- DIRECTIONS -
In the text on the Castle Oil flood deductible dispute, what dollar amount did the Appellate Division conclude was the applicable deductible?
START TEXT SHOWN
Judge Smith of the Westchester County Supreme Court agreed with Castle Oil’s position and granted Castle Oil’s motion.  She found that the language “values at risk” was not defined in the policy, and must necessarily refer to the sublimit amount of $2.5 million.  She reasoned that this interpretation was the only way to give meaning to the language “at risk” because the insurer is “at risk” of paying only the full amount of the sublimit.  Judge Smith also held that the total insurable values of $124,701,000 could not be used to calculate the deductible because the endorsement included a disclaimer that those values were set forth for “premium purposes only.”  She further concluded that ACE’s position rendered Castle Oil’s flood protection illusory.

The Appellate Division disagreed with the lower court’s interpretation of the flood deductible provision, and concluded that the only reasonable interpretation of the flood deductible provision was that set forth by ACE – namely, that the applicable deductible was 2% of $124,701,000, or $2,494,020.  Castle Oil’s interpretation, on the other hand, was unreasonable as it would render much of the deductible provision entirely superfluous.

In reversing Judge Smith’s decision, the Appellate Division found that the “total insurable values at risk” refers to an insured’s own risk of loss and damage, not the insurer’s limit of liability.  In addition, the Appellate Division rejected Judge Smith’s finding that the values in the endorsement cannot be the values referred to in the deductible provision because of the “for premium purposes only” notation.  That note simply indicated that the values were used to determine the premiums only, not the limitations of the policy.  As such, it did not preclude the use of these values in the calculation of the applicable flood deductible.  The Appellate Division also rejected Judge Smith’s finding that ACE’s interpretation would render the policy’s coverage illusory.  While the claim at issue fell within the $2,494,020 deductible, the Appellate Division explained that there were loss scenarios pursuant to which Castle Oil would have been out the $2,494,020 deductible, but also would have been paid the entire $2,500,000 sublimit for flood.  Therefore, as ACE’s interpretation of the flood deductible was the only reasonable interpretation, the Appellate Division reversed the lower court’s decision and ruled in favor of ACE.
END TEXT SHOWN
START DATA
Se Se Zr Si Si Zr Se Se Zr Si Si Zr Se Se Zr Si Si Zr Se Se Zr Si Si Zr Se Se Zr Si Si Zr Se Se Zr Si Si Zr Se Se Zr Si Si Zr Se Se Zr Si Si Zr Se Se Zr Si Si Zr Se Se Zr Si Si Zr Se", "substrate_atoms": 105, "positions_from_the_learned_potential_A": [[-4.84, 4.85, 6.88], [-2.42, 7.25, 7.42], [-2.42, 4.84, 9.61], [-4.84, 7.26, 9.62], [-4.84, 4.84, 9.49], [-2.42, 7.26, 11.87], [-0.0, 9.68, 12.48], [-2.42, 7.26, 14.98], [-4.84, 4.84, 15.59], [-4.84, 7.26, 17.81], [-2.42, 4.84, 17.81], [-2.42, 7.26, 17.81], [-4.84, 4.84, 20.02], [-2.42, 7.26, 20.63], [-4.84, 4.84, 23.13], [-2.42, 7.26, 23.74], [-2.4, 4.83, 26.05], [-4.83, 7.27, 25.94], [-4.83, 4.85, 25.79], [-2.46, 7.33, 28.15], [-0.08, 9.68, 28.78], [-4.84, 9.68, 6.88], [-2.42, 12.09, 7.42], [-2.42, 9.68, 9.61], [-4.84, 12.1, 9.62], [-4.84, 9.68, 9.49], [-2.42, 12.1, 11.87], [-4.84, 4.84, 12.48], [-2.42, 12.1, 14.98], [-4.84, 9.68, 15.59], [-4.84, 12.1, 17.81], [-2.42, 9.68, 17.81], [-2.42, 12.1, 17.81], [-4.84, 9.68, 20.02], [-2.42, 12.1, 20.63], [-4.84, 9.68, 23.13], [-2.42, 12.1, 23.74], [-2.45, 9.7, 25.94], [-4.86, 12.08, 25.96], [-4.84, 9.68, 25.63], [-2.51, 12.09, 28.13], [-4.82, 5.07, 29.01], [0.0, 0.01, 6.88], [-7.26, 7.25, 7.42], [-7.26, 4.84, 9.61], [-0.0, 2.42, 9.62], [-4.84, 14.52, 9.49], [-7.26, 7.26, 11.87], [-4.84, 9.68, 12.48], [-7.26, 7.26, 14.98], [0.0, 0.0, 15.59], [0.0, 2.42, 17.81], [-7.26, 4.84, 17.81], [-7.26, 7.26, 17.81], [0.0, 0.0, 20.02], [-7.26, 7.26, 20.63], [-9.68, 4.84, 23.13], [-7.26, 7.26, 23.74], [-7.26, 4.84, 26.01], [0.01, 2.41, 26.03], [-4.84, 14.5, 25.77], [-7.17, 7.26, 28.18], [-4.7, 9.58, 29.13], [0.0, 4.85, 6.88], [2.42, 7.25, 7.42], [2.42, 4.84, 9.61], [-0.0, 7.26, 9.62], [-0.0, 4.84, 9.49], [2.42, 7.26, 11.87], [4.84, 9.68, 12.48], [2.42, 7.26, 14.98], [0.0, 4.84, 15.59], [0.0, 7.26, 17.81], [2.42, 4.84, 17.81], [2.42, 7.26, 17.81], [0.0, 4.84, 20.02], [2.42, 7.26, 20.63], [0.0, 4.84, 23.13], [2.42, 7.26, 23.74], [-7.24, 9.66, 25.98], [-0.02, 7.23, 25.98], [0.01, 4.82, 25.73], [2.39, 7.21, 28.14], [-4.91, 14.26, 29.0], [0.0, 9.68, 6.88], [-2.42, 2.41, 7.42], [2.42, 9.68, 9.61], [-0.0, 12.1, 9.62], [-0.0, 9.68, 9.49], [-2.42, 2.42, 11.87], [-0.0, 4.84, 12.48], [-2.42, 2.42, 14.98], [0.0, 9.68, 15.59], [0.0, 12.1, 17.81], [2.42, 9.68, 17.81], [-2.42, 2.42, 17.81], [0.0, 9.68, 20.02], [-2.42, 2.42, 20.63], [0.0, 9.68, 23.13], [-2.42, 2.42, 23.74], [2.42, 9.68, 25.98], [-4.85, 2.45, 26.01], [-0.01, 9.68, 26.0], [-2.4, 2.4, 28.16], [0.26, 4.78, 29.09], [-5.2, 9.85, 46.88], [3.67, 7.43, 45.75], [2.87, 5.82, 43.6], [-4.39, 11.46, 43.6], [-5.2, 9.85, 41.45], [3.68, 7.43, 40.41], [-5.2, 9.85, 38.24], [3.67, 7.43, 37.2], [2.87, 5.82, 35.06], [-4.39, 11.46, 35.06], [-5.2, 9.86, 32.94], [3.71, 7.44, 31.75], [-3.58, 13.08, 46.88], [0.45, 0.98, 45.75], [4.48, 9.05, 43.6], [-7.62, 5.01, 43.6], [-3.58, 13.08, 41.45], [0.45, 0.98, 40.41], [-3.58, 13.08, 38.24], [0.45, 0.98, 37.2], [4.48, 9.04, 35.05], [-7.61, 5.01, 35.05], [-3.59, 13.06, 32.92], [0.44, 0.99, 31.8], [-6.81, 6.63, 46.88], [2.06, 4.21, 45.75], [1.26, 2.59, 43.6], [-6.0, 8.24, 43.6], [-6.81, 6.62, 41.45], [2.06, 4.21, 40.41], [-6.81, 6.63, 38.24], [2.06, 4.21, 37.2], [1.26, 2.59, 35.05], [-6.01, 8.24, 35.05], [-6.8, 6.64, 32.9], [2.06, 4.23, 31.75], [-1.97, 8.24, 46.88], [-2.78, 10.66, 45.75], [-3.58, 9.05, 43.6], [-1.17, 9.85, 43.6], [-1.97, 8.24, 41.45], [-2.78, 10.66, 40.41], [-1.97, 8.24, 38.24], [-2.78, 10.66, 37.2], [-3.58, 9.04, 35.05], [-1.17, 9.85, 35.05], [-1.99, 8.24, 32.9], [-2.79, 10.63, 31.75], [-0.36, 11.47, 46.88], [-6.0, 4.21, 45.75], [-1.97, 12.27, 43.6], [-4.39, 3.4, 43.6], [-0.36, 11.46, 41.45], [-6.0, 4.21, 40.41], [-0.36, 11.46, 38.24], [-6.0, 4.21, 37.2], [-1.97, 12.27, 35.05], [-4.39, 3.4, 35.06], [-0.35, 11.47, 32.92], [-6.0, 4.21, 31.79], [-3.58, 5.02, 46.88], [-4.39, 7.43, 45.75], [-5.2, 5.82, 43.6], [-2.78, 6.63, 43.6], [-3.58, 5.01, 41.45], [-4.39, 7.43, 40.41], [-3.58, 5.01, 38.24], [-4.39, 7.43, 37.2], [-5.2, 5.82, 35.05], [-2.78, 6.63, 35.05], [-3.58, 5.0, 32.93], [-4.41, 7.43, 31.73], [1.25, 6.63, 46.88], [0.45, 9.05, 45.75], [-0.36, 7.43, 43.6], [2.06, 8.24, 43.6], [1.26, 6.62, 41.45], [0.45, 9.04, 40.41], [1.25, 6.63, 38.24], [0.45, 9.04, 37.2], [-0.36, 7.43, 35.04], [2.06, 8.24, 35.05], [1.27, 6.62, 32.92], [0.45, 9.05, 31.8], [2.87, 9.85, 46.88], [-2.78, 2.6, 45.75], [1.26, 10.66, 43.6], [-1.17, 1.79, 43.6], [2.87, 9.85, 41.45], [-2.78, 2.59, 40.41], [2.87, 9.85, 38.24], [-2.78, 2.59, 37.2], [1.25, 10.66, 35.06], [-1.17, 1.79, 35.06], [2.87, 9.86, 32.93], [-2.78, 2.6, 31.78], [-0.36, 3.4, 46.88], [-1.16, 5.82, 45.75], [-1.97, 4.21, 43.6], [0.45, 5.01, 43.6], [-0.36, 3.4, 41.45], [-1.16, 5.82, 40.41], [-0.36, 3.4, 38.24], [-1.16, 5.82, 37.2], [-1.97, 4.21, 35.06], [0.45, 5.02, 35.05], [-0.38, 3.4, 32.94], [-1.16, 5.8, 31.77]], "relaxed_positions_A": [[-4.84, 4.85, 6.88], [-2.42, 7.25, 7.42], [-2.42, 4.84, 9.61], [-4.84, 7.26, 9.62], [-4.84, 4.84, 9.49], [-2.42, 7.26, 11.87], [0.0, 9.68, 12.48], [-2.42, 7.26, 14.98], [-4.84, 4.84, 15.59], [-4.84, 7.26, 17.81], [-2.42, 4.84, 17.81], [-2.42, 7.26, 17.81], [-4.84, 4.84, 20.02], [-2.42, 7.26, 20.63], [-4.84, 4.84, 23.13], [-2.42, 7.26, 23.74], [-2.4, 4.85, 26.02], [-4.83, 7.28, 25.94], [-4.83, 4.85, 25.98], [-2.43, 7.32, 28.14], [-0.05, 9.66, 28.71], [-4.84, 9.68, 6.88], [-2.42, 12.09, 7.42], [-2.42, 9.68, 9.61], [-4.84, 12.1, 9.62], [-4.84, 9.68, 9.49], [-2.42, 12.1, 11.87], [-4.84, 4.84, 12.48], [-2.42, 12.1, 14.98], [-4.84, 9.68, 15.59], [-4.84, 12.1, 17.81], [-2.42, 9.68, 17.81], [-2.42, 12.1, 17.81], [-4.84, 9.68, 20.02], [-2.42, 12.1, 20.63], [-4.84, 9.68, 23.13], [-2.42, 12.1, 23.74], [-2.44, 9.69, 25.93], [-4.85, 12.07, 25.98], [-4.84, 9.68, 25.68], [-2.45, 12.1, 28.13], [-4.89, 4.94, 28.81], [0.0, 0.01, 6.88], [-7.26, 7.25, 7.42], [-7.26, 4.84, 9.61], [-0.0, 2.42, 9.62], [-4.84, 14.52, 9.49], [-7.26, 7.26, 11.87], [-4.84, 9.68, 12.48], [-7.26, 7.26, 14.98], [0.0, 0.0, 15.59], [0.0, 2.42, 17.81], [-7.26, 4.84, 17.81], [-7.26, 7.26, 17.81], [0.0, 0.0, 20.02], [-7.26, 7.26, 20.63], [-9.68, 4.84, 23.13], [-7.26, 7.26, 23.74], [-7.26, 4.84, 25.96], [0.02, 2.42, 25.98], [-4.84, 14.5, 26.0], [-7.21, 7.25, 28.15], [-4.72, 9.58, 29.08], [0.0, 4.85, 6.88], [2.42, 7.25, 7.42], [2.42, 4.84, 9.61], [-0.0, 7.26, 9.62], [-0.0, 4.84, 9.49], [2.42, 7.26, 11.87], [4.84, 9.68, 12.48], [2.42, 7.26, 14.98], [0.0, 4.84, 15.59], [0.0, 7.26, 17.81], [2.42, 4.84, 17.81], [2.42, 7.26, 17.81], [0.0, 4.84, 20.02], [2.42, 7.26, 20.63], [0.0, 4.84, 23.13], [2.42, 7.26, 23.74], [-7.24, 9.67, 25.97], [-0.01, 7.24, 25.95], [0.01, 4.83, 25.84], [2.38, 7.22, 28.13], [-4.87, 14.44, 28.77], [0.0, 9.68, 6.88], [-2.42, 2.41, 7.42], [2.42, 9.68, 9.61], [-0.0, 12.1, 9.62], [-0.0, 9.68, 9.49], [-2.42, 2.42,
END DATA
- RESPONSE TO THIS TASK -
$2,494,020